Enough is enough. How dare UNESCO inscribe primary sources and a wartime video about the Nanking mayhem into global memory? I fully support the Japanese government's threats to withdraw funding from UNESCO to protest its recent decision to include a dossier submitted by China, "Documents of Nanjing Massacre," in the Memory of the World Register. Nothing could better highlight Japan's bumbling public diplomacy, or pettifogging about its shared history with Asia.

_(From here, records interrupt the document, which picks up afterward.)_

Ca -6.778 6.778 19.175
Ca -3.389 6.778 19.175
O -8.473 8.473 19.175
O -5.084 8.473 19.175
Ca -6.778 10.167 19.175
Ca 1.685 1.705 21.488
Ca -1.66 1.678 21.614
O 0.052 3.365 21.622
Ca -5.096 5.097 21.551
Ca -1.686 5.055 21.581
O -3.374 6.772 21.556
O -0.003 6.752 21.573
Ca -8.48 8.487 21.615
Ca -5.107 8.459 21.564
O -6.818 10.226 21.619
O -3.426 10.152 21.553
O -6.775 13.55 21.561
O -1.556 1.681 23.833
O -5.029 5.094 23.812
O -5.155 8.358 23.804
O -1.789 5.034 23.919
Ca -3.399 6.813 23.918
O -8.498 8.619 23.874
Ca -0.033 6.783 23.972
Ca -6.704 10.095 24.009
Ca -0.029 3.487 24.233
Ca -3.408 10.077 24.182
Ca 0.006 0.015 24.44
O -8.558 11.752 25.064
F 0.093 5.375 25.772
F -5.271 10.221 25.761
F -3.102 8.498 26.054
F 2.272 3.735 26.336
F -0.264 2.896 26.759
Rh 1.571 2.1 27.047
Rh -1.033 4.708 27.19
F -5.591 7.795 27.2
F -1.821 6.515 27.3
Rh -3.719 7.124 27.271
F -6.773 11.582 27.324
Rh -6.192 9.69 27.37
F -9.303 10.597 28.067
F 0.586 5.169 28.196
F -4.327 5.456 28.163
F -4.512 10.306 28.177
F -2.018 4.249 28.901
F 1.735 2.843 28.968
F -3.39 7.965 29.068
F -7.09 9.386 29.11
Rh -0.02 0.118 29.864
F -0.71 1.975 29.85
Rh -2.567 2.644 29.917
Rh -5.118 5.173 29.925
F -1.041 6.705 29.934
F -5.802 7.033 29.926
F -6.115 11.81 29.938
Rh -7.663 7.719 29.95
F 0.195 4.382 30.803
F -3.457 5.808 30.8
F -4.894 9.439 30.798
F -8.544 10.92 30.791
F 2.555 3.216 31.697
F -2.296 3.468 31.697
F -2.529 8.3 31.697
F -7.38 8.552 31.697
F 0.048 2.259 32.56
Rh -0.638 4.111 32.569
F -1.325 5.963 32.574
Rh -3.181 6.653 32.57
F -5.036 7.342 32.56
Rh -5.722 9.195 32.569
F -6.409 11.047 32.574
Rh -8.265 11.737 32.57
F 1.018 4.755 33.442
F -3.831 5.006 33.443
F -4.066 9.839 33.442
F -8.915 10.09 33.443
F 2.176 2.385 34.354
F -1.446 3.827 34.353
F -2.907 7.469 34.354
F -6.53 8.911 34.353
F -0.243 1.491 35.231
Rh -2.098 2.181 35.226
Rh -4.639 4.723 35.226
F -0.564 6.26 35.216
F -5.326 6.575 35.231
Rh -7.182 7.265 35.226
Rh -9.723 9.806 35.226
F -5.648 11.343 35.216
F 0.641 3.923 36.099
F -2.983 5.367 36.099
F -4.443 9.007 36.099
F -8.067 10.451 36.099
F -1.825 2.997 37.01
F -2.058 7.828 37.01
F -6.909 8.08 37.01
F -7.142 12.912 37.01
F 0.519 1.788 37.873
Rh -0.167 3.64 37.882
F -0.854 5.492 37.887
Rh -2.71 6.182 37.883
F -4.565 6.871 37.873
Rh -5.251 8.724 37.882
F -5.938 10.576 37.887
Rh -7.794 11.266 37.883
F 1.489 4.284 38.755
F -3.36 4.535 38.756
F -3.595 9.368 38.755
F -8.444 9.619 38.756
F -0.975 3.356 39.666
F -2.436 6.998 39.667
F -6.059 8.44 39.666
F -7.52 12.081 39.667
F 0.229 1.02 40.544
Rh -1.627 1.71 40.539
Rh -4.168 4.252 40.539
F -0.093 5.789 40.529
F -4.855 6.104 40.544
Rh -6.711 6.794 40.539
Rh -9.252 9.335 40.539
F -5.177 10.872 40.529
F 1.112 3.452 41.412
F -2.512 4.896 41.412
F -3.972 8.536 41.412
F -7.596 9.98 41.412
F -1.354 2.526 42.323
F -1.587 7.357 42.323
F -6.437 7.609 42.323
F -6.671 12.441 42.323
F 0.989 1.317 43.186
Rh 0.304 3.169 43.195
F -0.383 5.021 43.2
Rh -2.239 5.711 43.196
F -4.094 6.4 43.186
Rh -4.78 8.253 43.195
F -5.467 10.105 43.2
Rh -7.323 10.795 43.196
F 1.96 3.813 44.068
F -2.889 4.064 44.069
F -3.124 8.897 44.068
F -7.973 9.148 44.069
F -0.516 2.883 44.972
F -1.97 6.536 44.972
F -5.6 7.966 44.972
F -7.054 11.619 44.972
F 0.377 5.313 45.846
F -4.707 10.397 45.846
Rh -1.16 1.242 45.861
Rh -3.696 3.776 45.851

Perhaps the money saved could be used to establish a "Forgetting of the World Registry," an institution that would surely do a brisk business as so many nations would love to cleanse their reputations and bury their darkest moments in such a repository. The Yushukan Museum adjacent to Yasukuni Shrine could serve as a model for such an initiative as the displays regarding Japan's era of imperialism are meticulously scrubbed of any atrocities, while the wartime leaders who led the rampage through Asia between 1931 and 1945 — liberating tens of millions of oppressed Asians from the miseries of life, while enslaving countless others — are presented as martyrs who sacrificed their lives for a noble mission.
I think the Cabinet of Prime Minister Shinzo Abe should make a publicized visit with a phalanx of LDP lawmakers to the museum, perhaps inviting UNESCO representatives, so everyone can see that there was no Nanking Massacre, no mistreated prisoners of war, no Unit 731 vivisection experiments on those POWs, no "comfort women" and indeed no Asian victims whatsoever of Japanese colonialism or aggression. Now that is airbrushing with verve!